Published on May 24, 2019 |

Whether you’re a business leader or a project manager, if you deal with people, you’re dealing in behavioral science. And there’s no better industry served by behavioral science than the service industry itself.

With any service encounter, perception is reality. What matters most to the consumer is he or she interprets the interaction. Fortunately, behavioral science can make sense of how these perceptions are formed. By studying how people respond to the sequence and duration of events, and by interpreting how they are rationalized in the perception of the customer, behavioral science can uncover insights that give your service initiatives an edge.

Know the Sequence

The sequence of events in an interaction greatly affects the recipient’s perception of their encounter. When someone recalls an experience, they only remember a few vivid pieces. From these snapshots, they make an assessment of how an experience went. This assessment is based on three factors: the trend of pain or pleasure, the high points and low points, and the ending.

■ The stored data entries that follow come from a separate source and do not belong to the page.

Relaxed structures: amorphous Co72B12Fe8Nb8

A learned potential made each cell by melting and quenching, and DFT then relaxed it at 0 K.

A cell of the glass, with its volume free (12 B, 72 Co, 8 Fe and 8 Nb atoms), relaxed in r2SCAN:
100
Lattice="10.2919 0 0 0 10.2919 0 0 0 10.2919" pbc="T T T"
Co 4.692 2.177 0.081
Co 0.411 0.899 0.194
Co 7.684 6.202 0.283
Co 8.561 4.082 0.42
Fe 5.268 6.17 0.695
Co 6.511 8.463 0.696
Co 3.025 6.669 0.837
Co 6.249 3.927 0.934
Co 2.113 9.174 0.943
Co 8.495 1.783 0.972
B 6.397 1.908 1.031
Co 0.873 7.165 1.142
Co 4.38 0.081 1.176
Co 2.49 1.447 1.243
Co 8.603 9.825 1.155
Co 0.559 3.286 1.349
Nb 3.27 4.079 1.324
Co 8.916 7.652 1.576
Co 9.686 5.418 1.845
Co 4.627 8.211 2.06
Co 6.468 0.26 2.215
B 8.996 3.178 2.384
Co 6.97 6.531 2.429
Nb 0.396 1.161 2.736
B 3.802 6.061 2.654
Co 7.104 2.47 2.866
Co 5.388 4.879 2.879
Co 1.769 5.336 2.879
Nb 4.495 2.023 2.969
Co 2.594 9.968 3.012
B 0.461 6.863 3.059
Co 2.437 7.638 3.116
Co 0.032 8.855 3.097
Co 1.997 2.963 3.42
Co 7.862 4.626 3.364
Nb 7.305 8.669 3.448
B 3.622 4.234 3.611
Co 8.541 0.529 3.656
Co 10.204 4.04 3.73
Co 9 6.62 3.97
Co 5.12 7.263 4.03
Co 4.768 9.735 4.022
Co 2.674 0.983 4.844
Co 8.417 2.738 4.831
Co 3.384 5.904 4.751
Co 6.399 1.011 4.932
Nb 5.785 3.64 4.899
Fe 6.932 6.208 5.087
Co 0.723 7.156 5.117
Co 0.628 10.13 5.091
Co 9.05 8.738 5.208
B 4.476 1.743 5.332
Co 2.574 8.699 5.252
Co 0.526 2.338 5.393
Co 1.375 4.852 5.404
Fe 3.163 3.381 5.498
Co 9.325 4.843 5.814
Co 6.608 8.915 5.865
Co 8.767 0.577 6.097
Co 4.631 7.668 6.188
B 7.122 2.259 6.405
Fe 4.435 10.219 6.377
Co 4.808 5.263 6.688
Co 8.689 6.998 6.712
B 2.117 10.17 6.72
Co 7.223 4.355 6.824
Co 2.533 6.729 6.757
Co 2.715 1.756 7.1
Co 8.886 2.629 7.226
B 8.185 9.188 7.153
Co 6.45 6.818 7.339
Co 0.718 3.566 7.375
Nb 0.317 8.695 7.42
Co 6.786 0.559 7.51
Nb 5.056 2.631 7.515
Co 0.5 5.951 7.487
Fe 0.503 1.07 7.662
Co 2.735 4.621 7.67
Co 3.207 8.715 7.742
Fe 5.682 8.891 8.253
Co 9.004 4.71 8.439
B 7.945 6.434 8.585
Co 4.279 6.597 8.68
Co 4.34 0.507 8.811
Fe 8.762 0.466 8.915
Co 6.508 4.964 8.938
Co 8.006 8.446 9.029
Co 2.098 10.194 9.096
Co 7.249 2.61 9.198
Fe 1.871 7.29 9.169
Nb 2.274 2.647 9.35
Co 4.503 4.215 9.35
Co 9.882 2.709 9.371
B 6.292 7.123 9.354
B 2.839 5.26 9.613
Co 9.742 6.756 9.55
Co 0.866 4.915 9.81
Co 6.501 0.35 9.986
Co 4.117 8.555 9.997
Co 0.015 8.955 10.088

A cell of the glass, with its volume free (12 B, 72 Co, 8 Fe and 8 Nb atoms), relaxed in r2SCAN:
100
Lattice="10.2956 0 0 0 10.2956 0 0 0 10.2956" pbc="T T T"
Co 6.685 0.327 0.332
Co 7.415 4.15 0.347
Co 3.157 4.78 0.591
Co 8.764 9.8 0.587
Co 4.333 10.016 0.722
Co 1.852 0.611 0.842
Co 0.45 6.937 0.796
Co 2.407 8.551 0.849
Co 9.681 3.632 0.906
Co 6.832 6.27 0.963
B 5.326 1.593 1.225
Co 1.807 2.934 1.322
Co 5.102 3.567 1.272
Fe 8.684 7.611 1.334
Co 10.006 1.304 1.624
Co 6.517 8.584 1.679
Nb 7.634 2.182 2.004
Co 4.771 5.757 2.004
Co 2.503 6.661 2.105
Co 0.413 9.18 2.177
Co 3.626 1.606 2.308
Co 8.866 5.278 2.337
Co 1.059 4.916 2.382
B 2.993 9.901 2.362
Co 4.339 8.337 2.601
Co 5.799 0.325 2.676
Co 6.681 4.6 2.75
Co 8.202 9.921 2.841
Co 3.353 4.067 2.986
Co 10.196 3.059 3.136
Fe 1.53 0.989 3.268
Fe 0.182 6.945 3.354
Co 6.152 6.894 3.45
B 3.884 6.582 3.571
Co 8.226 7.746 3.605
Nb 5.415 2.638 3.866
Co 9.579 0.993 4.046
Co 8.204 3.257 4.226
Co 4.037 10.111 4.239
Nb 2.149 8.484 4.276
Co 6.328 9.18 4.348
Co 1.724 3.51 4.456
Co 5.004 5.107 4.545
Co 2.29 5.819 4.583
Co 9.917 5.012 4.709
Co 9.985 9.023 4.737
Co 7.283 1.002 4.791
Co 7.538 5.441 4.864
Fe 3.26 1.843 4.965
B 9.035 6.932 5.243
Co 4.539 7.602 5.156
Co 1.383 0.569 5.578
Co 10.221 2.658 5.744
Co 0.593 7.023 5.928
Co 7.038 7.523 5.887
B 8.339 2.229 6.04
Co 5.31 1.052 6.076
Co 6.604 3.377 6.061
B 5.256 9.289 6.053
Co 9.217 0.357 6.288
B 8.775 3.953 6.31
B 1.877 2.683 6.396
Nb 3.744 4.188 6.576
Co 3.339 9.506 6.6
Co 5.954 5.627 6.69
Fe 2.844 6.975 6.7
Co 9.079 8.284 6.91
Co 7.087 9.634 6.908
Nb 0.95 4.733 6.961
Co 1.057 9.049 7.135
Fe 8.772 5.871 7.183
Co 3.161 1.525 7.378
Co 5.243 7.933 7.569
Co 7.372 1.543 7.672
Nb 0.495 1.368 7.911
Co 5.165 2.624 7.851
B 4.556 6.164 8.087
Co 7.376 3.961 8.257
Co 0.68 6.871 8.48
Nb 5.128 10.284 8.47
Co 9.696 3.657 8.611
Co 2.814 5.559 8.64
Co 8.755 10.061 8.584
Co 2.893 8.152 8.674
Co 2.174 3.169 8.839
Fe 6.785 6.287 8.808
Fe 2.597 0.059 9.088
Co 8.877 7.747 9.196
Co 5.072 4.546 9.293
Co 6.754 8.532 9.602
Co 0.585 9.068 9.57
Co 8.595 1.879 9.833
Co 6.217 2.364 9.8
Co 9.012 5.595 9.816
B 10.268 0.626 10.037
Co 0.963 4.862 10.016
Co 3.8 2.05 10.079
B 0.498 2.35 10.05
B 2.211 6.703 10.142
Nb 4.564 7.231 10.289

A cell of the glass, with its volume free (12 B, 72 Co, 8 Fe and 8 Nb atoms), relaxed in r2SCAN:
100
Lattice="10.2911 0 0 0 10.2911 0 0 0 10.2911" pbc="T T T"
Co 9.156 6.739 0.02
Co 0.714 4.915 0.09
Co 1.124 10.183 0.097
Nb 4.469 6.654 0.301
Nb 1.552 7.435 0.27
Co 6.914 5.365 0.36
B 1.291 1.831 0.529
Co 3.079 2.863 0.558
Co 5.64 2.372 0.888
B 6.654 7.489 0.856
Co 3.318 9.471 0.991
Co 9.622 8.735 1.16
B 5.71 0.136 1.309
Co 9.056 4.617 1.34
B 8.94 2.628 1.39
Co 4.786 4.373 1.601
Co 2.498 5.141 1.582
Co 9.77 0.8 1.82
Co 7.398 9.315 1.815
Co 0.822 3.286 1.871
Co 4.133 1.115 2.074
Co 7.375 1.513 2.133
Co 8.22 6.941 2.12
Co 5.089 8.469 2.246
Fe 1.925 1.099 2.277
Co 1.214 9.137 2.346
Fe 7.076 3.928 2.367
Co 2.865 7.443 2.404
B 4.109 5.947 2.694
Nb 0.331 6.189 2.685
Co 6.164 6.203 2.688
Co 3.134 3.296 3.004
Fe 9.399 2.8 3.435
Co 5.797 0.139 3.504
Co 5.309 2.49 3.504
Co 3.31 9.579 3.521
Co 9.464 8.595 3.598
Co 8.662 5.022 3.942
Co 2.548 5.489 4.038
Fe 6.691 8.221 4.024
Co 5 4.68 4.093
Co 0.893 0.272 4.238
Nb 8.348 0.399 4.207
Co 1.367 2.489 4.181
B 8.396 6.996 4.165
Co 4.455 7.224 4.318
Co 7.306 2.94 4.501
Nb 1.679 7.887 4.626
Co 3.556 1.378 4.684
Co 0.452 4.404 5
Co 9.896 6.839 5.438
Co 4.642 9.54 5.428
B 6.627 9.721 5.518
Co 2.93 3.68 5.592
Co 5.96 1.295 5.7
B 8.681 3.671 5.681
Nb 6.919 5.669 5.654
Co 9.85 2 5.776
Co 8.105 8.429 5.882
Co 10.085 9.499 5.904
Co 4.02 5.653 6.036
Co 2.381 9.923 6.049
Co 5.27 3.451 6.133
Co 1.704 5.755 6.411
Co 1.807 1.862 6.485
B 7.25 2.757 6.488
Co 5.859 7.641 6.516
Fe 3.566 7.858 6.558
Co 8.067 0.642 6.747
Co 9.434 5.071 6.862
Co 4.037 1.067 7.137
Co 1.112 8.025 7.165
Co 8.726 7.195 7.737
B 8.823 9.357 7.72
Co 0.746 0.08 7.771
Co 8.754 2.867 7.772
Co 1.025 3.856 7.849
B 0.225 1.981 7.926
Co 3.699 3.233 7.917
Nb 6.106 9.723 7.867
Co 6.962 4.444 7.968
Co 4.967 5.661 8.02
Co 6.194 2.121 8.16
Co 0.546 6.215 8.45
Co 2.864 6.779 8.434
B 4.798 7.758 8.426
Nb 2.975 9.327 8.736
Co 2.046 1.765 8.949
Fe 6.737 6.945 8.89
Co 9.06 0.711 9.05
Co 8.891 4.837 9.138
Co 10.188 8.62 9.056
Co 2.777 4.76 9.413
Co 5.215 3.955 9.56
Fe 4.442 1.062 9.672
Fe 7.979 8.839 9.75
Co 10.104 2.749 9.904
Co 6.998 0.667 10.118
Co 7.675 2.985 10.098
Co 5.532 8.938 10.173

A cell of the glass, with its volume free (12 B, 72 Co, 8 Fe and 8 Nb atoms), relaxed in r2SCAN:
100
Lattice="10.2829 0 0 0 10.2829 0 0 0 10.2829" pbc="T T T"
B 7.114 1.083 0.065
Co 5.899 7.828 0.066
Co 0.573 2.399 0.343
Nb 4.463 3.765 0.632
Co 9.594 4.541 0.736
Co 1.776 4.856 0.741
Co 3.616 6.517 0.747
Co 7.964 9.328 0.692
Co 5.772 10.09 0.711
Co 3.718 1.186 0.763
Co 8.448 2.322 0.831
Co 7.064 4.238 0.833
Co 8.092 6.928 0.823
Fe 3.758 8.941 0.823
Co 1.637 8.406 1.08
Co 10.183 0.2 1.38
Co 0.087 6.662 1.536
Co 6.039 2.028 1.599
Co 5.782 6.042 1.555
Co 2.167 2.857 1.886
Co 2.179 0.388 2.294
Fe 7.858 0.655 2.444
Co 6.597 8.211 2.466
B 7.583 3.023 2.586
Co 9.66 2.693 2.73
Co 3.744 5.037 2.708
Co 8.88 8.475 2.746
Co 2.068 6.661 2.832
Co 4.357 7.48 2.919
Co 0.742 4.626 2.951
Nb 8.132 5.485 2.96
B 2.821 8.825 3.043
Nb 4.828 10.141 3.029
Co 4.094 2.463 3.074
Co 5.917 4.046 3.073
Co 0.81 8.773 3.137
B 5.582 6.052 3.559
Co 10.202 0.606 3.657
Co 1.728 1.955 4.03
Co 10.235 6.736 4.009
Co 6.194 1.787 4.063
Co 2.585 4.018 4.36
Co 7.294 9.757 4.365
B 3.721 8.581 4.562
Co 7.759 3.396 4.713
Co 8.195 7.473 4.838
Co 10.198 3.284 4.886
Co 2.374 10.113 4.851
Co 3.702 6.204 4.971
Co 6.671 5.557 5.128
Co 1.852 7.743 5.066
Fe 8.526 1.236 5.206
Co 9.919 9.119 5.176
Co 5.101 3.892 5.316
Nb 5.797 7.891 5.283
Co 4.831 0.025 5.414
Co 3.745 2.083 5.395
Co 9.044 5.248 5.526
Co 1.175 5.384 5.489
Co 0.443 0.932 6.057
Co 1.594 2.844 6.457
B 1.494 9.208 6.52
Nb 6.306 1.584 6.68
Co 3.108 4.424 6.676
Co 3.628 8.566 6.677
Fe 7.893 9.247 6.665
Co 9.107 3.073 7.022
Co 4.945 5.952 7.002
Nb 10.183 7.307 6.993
Co 6.861 4.169 7.077
Co 7.623 6.521 7.188
Co 2.383 6.592 7.176
B 5.465 9.683 7.156
Nb 3.06 0.759 7.432
B 8.623 0.944 7.423
B 9.093 5.196 7.461
Co 10.21 9.759 7.787
Co 4.696 3.353 7.856
Co 5.925 7.936 7.975
Fe 0.52 1.774 8.297
Nb 0.733 4.441 8.402
Co 2.001 8.77 8.589
Co 6.8 10.208 8.661
Co 7.604 2.271 8.772
Co 8.228 8.376 8.823
Fe 3.256 5.098 8.949
Co 3.871 7.38 8.906
Co 4.411 9.685 8.996
Co 8.04 4.656 9.063
B 6.201 3.61 9.191
B 7.255 6.683 9.206
Co 5.626 5.543 9.269
Fe 9.498 6.393 9.335
Co 5.237 1.691 9.374
Co 2.63 2.728 9.35
B 9.338 3.067 9.387
Fe 9.119 0.589 9.574
Co 1.522 6.748 9.59
Co 10.198 8.632 9.95
Co 1.701 0.335 9.954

Behavioral science also shows people prefer a sequence that improves over time, rather than worsens, even if the net gain of the high-to-low experience is greater than that of the low-to-high. And of course, a terrible ending usually dominates an individual’s perception of an experience.

Control the Duration

Three things are certain about how duration affects one’s perception of an event. One, people who are engaged in a task don’t realize how long it takes. Two, when asked to recall the passage of time, people overestimate. And three, increasing the number of segments (e.g., phases, scenes, commercials) in an encounter lengthens its perceived duration.

An interesting note about time: duration influences one’s perception of an interaction only when the time elapsed is much shorter or longer than expected.

Help Rationalize the Experience

People seek to make sense of an event by rationalizing what they experience. If they can’t infer an explanation for something—often unexpected—they’ll come up with one on their own. Behavioral scientists call this “counterfactual thinking,” and it happens in one of three ways.

First, people often tie a single outcome to one large event, rather than many smaller ones, even if the smaller events amount to more time, disappointment, or reward than the one large event. Second, people also blame deviations from the norm for unexpected outcomes. And finally, people tend to ascribe blame to individuals, not machines, processes, or natural phenomena, even when it is most likely—if not entirely—out of one person’s control.